Inhale. What you smell is the sweet scent of basketball coming your way in the very near future.
Tuesday, the NBA and Dallas Mavericks announced the full 66-game schedule for the reigning titleholders, kicking off at the American Airlines Center on Christmas Day against the Eastern Conference champion Miami Heat. After a home-and-home preseason schedule series (Dec. 18 and Dec. 20) with the Western Conference runner-up, the Oklahoma City Thunder, the Mavericks will quickly turn their attention to a sprint that Dallas fans once again pray ends with the championship hardware at the finish line.
But the Mavs certainly will have a tough, yet entertaining, road towards returning to the peak of the mountaintop, with games coming swiftly once the season tips off.
With just four regular-season games in December, the Mavs will play a franchise-high 18 games in the month of January. The team will also have to survive a road-heavy month of March, playing 10 of 17 games away from Big D.

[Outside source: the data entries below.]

Estimates, from a fitted model

# ML-estimated electron effective mass [m₀]; ML-estimated static relative permittivity; ML-estimated band gap [eV]; ML-estimated average volume per atom [Å³]; ML-estimated linear thermal expansion coefficient [10⁻⁶/K]
Zn3.28Cd0.72Se4 is 0.133, 9.2, 2.40, 23.7, 7.5
AgCl19K6Te3 is 0.85, 9.1, 2.30, 28.8, 35.1
Nd3In5Hg2Se8S6 is 0.228, 16.6, 1.80, 25.6, 10.9
Cd1.15In1.7Ti0.15Se2.4S1.6 is 0.206, 10.8, 2.01, 26.9, 7.3
Cs3SrBr5 is 0.395, 6.1, 6.44, 42.2, 38.9
Cd1.45In1.034Ni0.066Sn0.45O4 (space group Fd-3m, #227) is 0.203, 13.4, 2.76, 12.96, 8.7
Mg2BeAsP is 0.358, 15.1, 1.46, 18.12, 11.9
CsHgSb is 0.084, 13.9, 0.48, 39.1, 26.8
ZnBi2Se4 (space group Fd-3m, #227) is 0.187, 44.2, 0.76, 27.1, 13.6
CeSeBr is 8.6, 12.4, 2.34, 28.6, 16.1
InMoAs3 is 0.323, 23.3, 0.50, 20.8, 10.3
SbI is 0.221, 23.4, 0.94, 37.5, 31.2
KZn0.25Mg0.75As (space group P4/nmm) is 0.180, 11.4, 1.30, 26.5, 22.6
InCdGaO4 (space group R-3m, #166) is 0.212, 10.5, 2.89, 12.59, 6.5
ScCoO2 is 2.36, 15.2, 2.60, 11.29, 8.3
CsAg5S3 is 0.295, 13.8, 1.26, 23.0, 25.6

Of the Mavs' 22 back-to-backs, the schedule features one lone back-to-back-to-back. This meets the league minimum of one and is below the maximum of three. Six of the consecutive game nights are of the home-road variety, with eight on the road, six road-home combinations and two more in the friendly confines of the AAC.
Meanwhile, the Mavs will have to once again battle through a gauntlet in the Western Conference, playing 48 games in total out West. This includes three games against Southwest Division foes San Antonio, Houston, New Orleans and Memphis, four more contests against the Los Angeles Lakers -- the team the Mavericks dethroned for the title with a second-round sweep -- and four matchups versus the Thunder, who Dallas kept from reaching the Finals with a five-game series win.
On March 29, the Mavs also make a return to Miami, where they captured the Larry O’Brien Trophy on the Heat’s home floor with a 105-95 Game 6 win.
But with the tough schedule also comes exposure worthy of a champion, with the Mavs showcased nine times on ESPN, eight times on TNT, six times on NBATV and three times on ABC.
“All things considered, we like it,” Mavericks coach Rick Carlisle said of the schedule. “We know that when you're the champion you're gonna get a tougher schedule, because you're gonna be in demand for national TV and so forth. So, we're playing a lot of good teams.”